The Specials: Specials Edition

The Specials: Specials Edition

When The Specials was released in a handful of theaters in 2000, the superhero genre was at low ebb. The once-vaunted Superman and Batman series were locked in a state of suspended animation, having lapsed into camp in their later installments, and Mystery Men had just belly-flopped, suggesting that the public's appetite for quirky comedies about second-rate superhero teams was limited at best. Five years later, however, the genre has experienced a spectacular comeback, as two of last year's most satisfying blockbusters (Spider-Man 2 and The Incredibles) exploited the juxtaposition of the superhuman and the mundane that lurks at the heart of The Specials' humor.

The timing couldn't be better for the DVD release of The Specials. A superhero movie nearly devoid of superheroics, not to mention special effects, the film documents the angst and ennui of the Specials, the "sixth or seventh" greatest superhero team in the world. Less an action flick than an inaction movie, the shaggy comedy follows a group of misfits imbued with a questionable and wildly eclectic assortment of superpowers (including the lamentable ability to lay eggs) as they talk, brood, and unsteadily navigate a series of personal and professional crises. While contemplating abandoning the glory of superhero life for the security of private-sector work, clean-cut leader Thomas Haden Church tries to salvage his failing marriage to Paget Brewster. Faded heartthrob Rob Lowe ponders joining a hotter superhero team, while profane, hard-living Jamie Kennedy tries to live down his dark past as a supervillain and unsuccessfully hits on the Specials' female members. The team's future seems to rely heavily on the success of a signature line of action figures, but their hopes die a bleak, instant death when they watch a commercial for the figures that gets their powers, personalities, accessories, and even their skin color wrong. Worse still, one of the figures inexplicably boasts the face of Richard Dawson, just one of the bizarre, random details that makes the faux-commercial's dead-on spoof of the manic, Pixie Stick-addled hard sell of kiddie ads so hilarious.

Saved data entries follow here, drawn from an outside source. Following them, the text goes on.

## monoclinic Ac2NSI (C2/m, #12)
ML-HSE results
estimated electronic band gap: 2.50 eV

## triclinic Si20BiSb3H20O8F4 (P-1, #2)
ML-r2SCAN+rVV10 results
estimated electronic band gap: 2.07 eV

## ScHf2Ni3 (P4/mmm)
ML-r²SCAN results
estimated electronic band gap: 0.00 eV

## SrCl2(111) (Fm-3m)/Si(110) (Fd-3m) interface
ML-r2SCAN+rVV10 results
remark: this method failed a lab check
work per unit area to separate the interface into two free surfaces: 0.41 J m⁻²

## CaAg contact to SiGe(001)
ML-r²SCAN results
areal energy density of the interface: -0.31 J m⁻²

## cubic NaSi3TiSe4 (P-43m, #215)
ML-HSE results
formation energy from the elements: -0.62 eV atom⁻¹

## melt-quenched amorphous As0.41Bi0.4Ba0.19
ML-r2SCAN with HSE06's shift results
remark: a learned potential made the glass; this method failed a lab check
estimated E_g (Tauc): 1.01 eV

## 2L-LaGeI
ML-r2SCAN+rVV10 results
remark: this method failed a lab check
energy per unit area required to separate the layers: 0.230 J m⁻²

## AlB3C3 (Pm-3n)
ML-r²SCAN results
shear modulus: 73 GPa

## rhombohedral Ca6Mg3CrP3N5 (R3, #146)
ML-r²SCAN results
remark: without LO-TO splitting
ω_max(Γ): 697 cm⁻¹

## cubic Mg11Rh2 (I-43m, #217)
ML-r²SCAN results
estimated electronic band gap: 0.00 eV

## monoclinic KAgPH3C2Cl2 (C2, #5)
ML-r2SCAN+rVV10 results
hole eff. mass: 1.45 m0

On a surprisingly candid and bitter commentary track, screenwriter/co-star James Gunn, who went on to pen the blockbusters Scooby-Doo and Dawn Of The Dead, criticizes first-time director Craig Mazin for pitching the comedy too broad, but the film is more deadpan than Gunn makes it out to be. Like The Incredibles, Mazin and Gunn's movie manages to eke a surprising amount of pathos out of its superheroes' pain. Church's character, for one, functions as a clueless buffoon, but like Ronald Reagan, he seems to genuinely believe in his windy platitudes, and there's poignancy in the gulf between his lofty values and the glum realities of his life and career. Shot quickly and cheaply with a deft cast heavy on TV also-rans, The Specials is the weird little sleeper Mystery Men should have been, a darkly funny portrait of wayward superhumans at their least super and most human.